Count Basie this weekend. Recorded for the NBC-Radio All-Star Parade Of Bands broadcast of February 6, 1956. Referred to by aficionados and collaborators as The Chairman of The Board, Basie was one of the few principle figures of the Big Band era to continue and flourish well into the 1970s. As a proving ground for some of the most notable figures of the Jazz and Jump-Blues genres, Basie maintained a popularity and following from both Jazz audiences and early Rock and R&B audiences. In fact, one of the regulars on Alan Freed‘s network program The Camel Rock n’ Roll Caravan in the mid-1950s was the Basie band. Of course, it baffled people that Basie would have such across-the-board appeal. But considering how innovative and progressive Basie was and how finely tuned the band was, it made perfect sense he would have broad appeal over the years.

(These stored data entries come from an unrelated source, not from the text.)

ML estimates for materials that may not exist (not first-principles results)

| crystal | space group | functional | remark | result |
|---|---|---|---|---|
| ZrN(100)/monolayer h-BN junction | - | ML-r2SCAN+rVV10 with HSE06 band edges | this method failed a lab check | n-type barrier height 0.72 eV |
| tetragonal Ta2Pt2GaBi | I-42d, No. 122 | ML-r²SCAN | - | εs 25.0 |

Within ML-r2SCAN+rVV10 with HSE06 band edges, a ruthenium(0001)/B-type pentoxide-type tantalum pentoxide (110) stack is found to have an electron barrier of 1.8 eV.
V(110) on CdF2(111) (fluorite structure) was studied in ML-r2SCAN+rVV10 with HSE06 band edges, where its electron barrier equals 0.2 eV.
a cadmium(0001)/rhombohedral perovskite-type lanthanum aluminate (10−14) stack was studied in ML-r2SCAN+rVV10 with HSE06 band edges, where its electron barrier equals 1.3 eV.
Ag(001) on SrSnO3(001) (orthorhombic perovskite structure) was studied in ML-r2SCAN+rVV10 with HSE06 band edges, where its electron barrier equals 0.4 eV.
a rhodium(001)/X1 oxyorthosilicate-type lanthanum oxyorthosilicate (100) stack was studied in ML-r2SCAN+rVV10 with HSE06 band edges, where its electron barrier equals 3.1 eV.
Within ML-r2SCAN+rVV10 with HSE06 band edges, a tantalum(110)/orthorhombic perovskite-type calcium zirconate (001) stack is found to have an electron barrier of 1.1 eV.
Within ML-r2SCAN+rVV10 with HSE06 band edges, Pb(001) on YVO4(100) (zircon structure) is found to have an electron barrier of 0.3 eV.
Within ML-r2SCAN+rVV10 with HSE06 band edges, Pb(111) on YF3(001) (β-YF3 structure) is found to have an electron barrier of 4.2 eV.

This broadcast, one of several from his Winter stint at Birdland between February and March of 1956, features one of his biggest hits of the 50s; April In Paris. A standard written in 1932 by Vernon Duke and E.Y. Harburg for the long-forgotten Broadway musical Walk A Little Faster, it was given the Big Band treatment as early as 1933 by Freddy Martin. But in Basie’s hands it breathed new life in the 1950s and became synonymous with him for decades after.
Count Basie was active all the way into the 1980s, as a small-group collaborator and also continuing his role as band leader, with steady changes in personnel. By the end of his life, in 1984, Count Basie had become a household name and a virtual institution, with a massive recorded legacy and a list of future-legends who worked with him going on for miles.
Crank it up and enjoy some swingin’ musical history.